• **What this task involves**
Copy out only the span from the line with "tetragonal NaAg2PS4 (#121)" to the end of the data, both ends kept, word for word.

• **Exercise data**
revPBE+D3(BJ) predicts that GaPSe4 (space group I-4) ((001) plane strained biaxially by -1.2%) (remark: doubtful: it relaxed to a cell whose proportions differ from the given one's by over 8%) has a volume of 24.0 Å³/atom.
PET-OMat-S (machine-learned potential) predicts that ZnSnPAs (space group Pmm2) (ε_[010] = -0.5%, uniaxial) has a volume of 24.7 Å³/atom.
LDA predicts that CdZnSeTe (space group R3m) ((10-10) plane strained biaxially by +2.4%) has a volume of 27.7 Å³/atom.
GGA-PBE predicts that alpha-rhodium sesquioxide (external pressure of 1.5 GPa) has a volume of 10.8 Å³/atom.
MACE-MPA-0+D3(BJ) (machine-learned potential) predicts that Ga2SeS (space group P-6m2) (-0.8% uniaxial strain along [1-100]) has a volume of 23.4 Å³/atom.
PET-MAD-S 1.6 (machine-learned potential) gives barium magnesium fluoride (space group R-3m) a volume of 14.8 Å³/atom. When BaMgF4 (Cmc21) is measured, the volume is 14.50 Å³/atom (200 K, diffraction).
MS2 gives Al (space group Fm-3m) a volume of 16.3 Å³/atom. In experiments on it, the volume is 16.41 Å³/atom (diffraction).
r²SCAN predicts that TiTa2NbCo8 (space group R3m) (remark: doubtful) has a volume of 12.8 Å³/atom.
GGA-PBEsol gives ZrAlB4 (space group Pmmm) ((001) plane strained biaxially by -1%) a volume of 9.1 Å³/atom.
optB88-vdW predicts that face-centered cubic iridium has a volume of 14.7 Å³/atom. When Ir (Fm-3m) is measured, the volume is 14.15 Å³/atom (diffraction).
AM05 predicts that WTiCN (space group R3m) has a volume of 9.8 Å³/atom.
PET-OMAD-S (machine-learned potential) predicts that TiTaNbRu3 (space group Pmm2) ((001) plane strained biaxially by -0.75%) has a volume of 15.0 Å³/atom.
Stillinger-Weber (force field) predicts that ordered CdS0.5Te0.5 (space group Cm) has a volume of 29.1 Å³/atom.
PET-OMAD-S (machine-learned potential) gives ordered In0.5Ga0.5N (space group P-4m2) (ε_[110] = +3%, uniaxial) a volume of 13.5 Å³/atom.
LDA gives antimony sulfochloride (space group Pnma) a volume of 22.9 Å³/atom.
MACE-MPA-0 (machine-learned potential) gives zinc indium selenide (space group Fd-3m) a volume of 25.7 Å³/atom. Measurements on ZnIn2Se4 (I-4) find a volume of 26.60 Å³/atom (diffraction).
Simulation summary

tetragonal NaAg2PS4 (#121) | r²SCAN | average volume per atom: 22.5 Å3/atom
tetragonal RuCoAl2 (#123) | PET-OMat-S (machine-learned potential) | average volume per atom: 12.7 Å3/atom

• **Response to this exercise**
tetragonal NaAg2PS4 (#121) | r²SCAN | average volume per atom: 22.5 Å3/atom
tetragonal RuCoAl2 (#123) | PET-OMat-S (machine-learned potential) | average volume per atom: 12.7 Å3/atom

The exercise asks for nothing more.